Saturday, December 19, 2009

Of all of the promises forwarded in support health care reform, the most risible is that it will reduce fraud and abuse. Think for a moment how much legislative energy is devoted to "closing loopholes" in one set of statutes or another. Look at how many bills seek to amend current laws because of unanticipated exploitation that degrades the law's effectiveness. the simple fact is that in most cases, people who make their living exploiting laws are much, much...much smarter than the politicians who make those laws.

When a ship is commissioned, it is customary to subject it to a "shakedown cruise" to work out glitches in the ship's systems, uncover defects in design or construction and generally verify that the vessel is suitable to the purposes for which it is intended. Obviously, every eventuality cannot be foreseen, and problems only become apparent when subjected to real-world use. Now consider that our Congress seeks to impose a novel scheme, creating over a hundred new entities that are to interact somehow, onto an industry that involves sixteen percent of the American economy. Does anyone seriously think that the system will not contain a miasma of faults, opportunities for fraud, insufficient oversight and inefficiencies born of too much wishful thinking and not enough experience?

Some people will become fabulously wealthy exploiting the half-baked policies, venal pandering and sheer stupidity that Congress will apply to healthcare.
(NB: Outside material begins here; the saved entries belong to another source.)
DFT results

compound & space group & functional & result \\
\hline
Ce2PbH2 & I4/mmm & r2SCAN & Ce–H nearest-neighbor distance 2.37 Å; Ce–Pb nearest-neighbor distance 3.44 Å \\
monoclinic Ba$_2$AgAl$_3$ & Cm & r2SCAN & Ag–Al nearest-neighbor distance 2.63 Å; nearest-neighbour spacing d(Al–Al) 2.67 Å; Ba–Ag nearest-neighbor distance 3.48 Å; Ba–Al nearest-neighbor distance 3.54 Å \\
Hf4AsTe5 & C2/m & r2SCAN+rVV10 & Hf–As nearest-neighbor distance 2.61 Å; Hf–Te nearest-neighbor distance 2.85 Å \\
tetragonal Zr$_4$NbGa$_3$ & I4/mcm & r2SCAN & nearest-neighbour spacing d(Ga–Ga) 2.66 Å; nearest-neighbour spacing d(Nb–Nb) 2.66 Å; Nb–Ga nearest-neighbor distance 2.75 Å; Zr–Ga nearest-neighbor distance 2.87 Å \\
orthorhombic MnCo$_4$Al$_3$ & Pmmm & r2SCAN & Co–Al nearest-neighbor distance 2.44 Å; Mn–Co nearest-neighbor distance 2.46 Å \\
tetragonal LaNiRhGaAs & P4/nmm & r2SCAN & Ni–As nearest-neighbor distance 2.42 Å; Rh–As nearest-neighbor distance 2.50 Å; Rh–Ga nearest-neighbor distance 2.51 Å; La–Ni nearest-neighbor distance 3.18 Å \\
Sc4Mn2Cu3C3 & C2/c & r2SCAN & Mn–C nearest-neighbor distance 1.98 Å; Sc–C nearest-neighbor distance 2.26 Å; nearest-neighbour spacing d(Cu–Cu) 2.40 Å \\
monoclinic MgAg$_6$Ga$_5$ & C2/m & r2SCAN & Ag–Ga nearest-neighbor distance 2.79 Å; Mg–Ag nearest-neighbor distance 2.82 Å \\
FeCu2Al4 & I4/mmm & r2SCAN & Fe–Al nearest-neighbor distance 2.45 Å; Cu–Al nearest-neighbor distance 2.53 Å \\
monoclinic CsRb$_2$K$_3$F$_6$ & C2/m & r2SCAN & K–F nearest-neighbor distance 2.63 Å; Rb–F nearest-neighbor distance 2.80 Å; Cs–F nearest-neighbor distance 2.90 Å \\
monoclinic KTl$_2$NpBr$_6$ & P2$_1$/c & r2SCAN+U & Np–Br nearest-neighbor distance 2.91 Å; K–Br nearest-neighbor distance 3.23 Å; Tl–Br nearest-neighbor distance 3.28 Å \\
AmVSi2O7 & C2 & r2SCAN+U & Si–O nearest-neighbor distance 1.61 Å; V–O nearest-neighbor distance 1.96 Å; Am–O nearest-neighbor distance 2.29 Å \\
cubic ordered Ba$_{0.25}$Sr$_{0.75}$Ag & Im$\bar{3}$m & r2SCAN & Ba–Ag nearest-neighbor distance 3.41 Å; Sr–Ag nearest-neighbor distance 3.41 Å \\
K3PuF6 & P21/c & r2SCAN+U & Pu–F nearest-neighbor distance 2.27 Å; K–F nearest-neighbor distance 2.57 Å \\
KAmNb6Cl18 & R3 & r2SCAN+rVV10 & Nb–Cl nearest-neighbor distance 2.44 Å; Am–Cl nearest-neighbor distance 2.74 Å; K–Cl nearest-neighbor distance 3.32 Å \\
monoclinic Fe$_3$GaB & C2/m & r2SCAN & nearest-neighbour spacing d(B–B) 1.87 Å; Fe–B nearest-neighbor distance 2.10 Å; Fe–Ga nearest-neighbor distance 2.43 Å \\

Anyone who can't see this coming miles away simply isn't paying attention.

Sunday, December 13, 2009

Obama

I believe that Obama doesn't want to be president as much be an ex-president. I think he is much more enthralled with the following he would attract speechifying with the gravitas of having been the president than he is with the burdens of having to make decisions. He is much more comfortable in the rhetorical world of strawmen and sonorous platitudes than in the real-world where facts often vitiate the pleasant-sounding theories and aspirations of his speeches.

I suspect that Obama will come to the same conclusion that Palin did: that responsibility is limiting, and that political genius and divine insight can be frustrated by the tether of executive responsibilities. Deep down, I doubt that Obama has much ambition to be remembered for the nuts and bolts of his managerial responsibilities, but instead yearns to be a transcendent figure, lecturing across time and continents. In short, I suspect that Obama knows knows that his influence is limited by the day-to-day responsibilities, because the hard decisions he has to make will give lie to the vaporous but seductive ideals that he would rather talk about.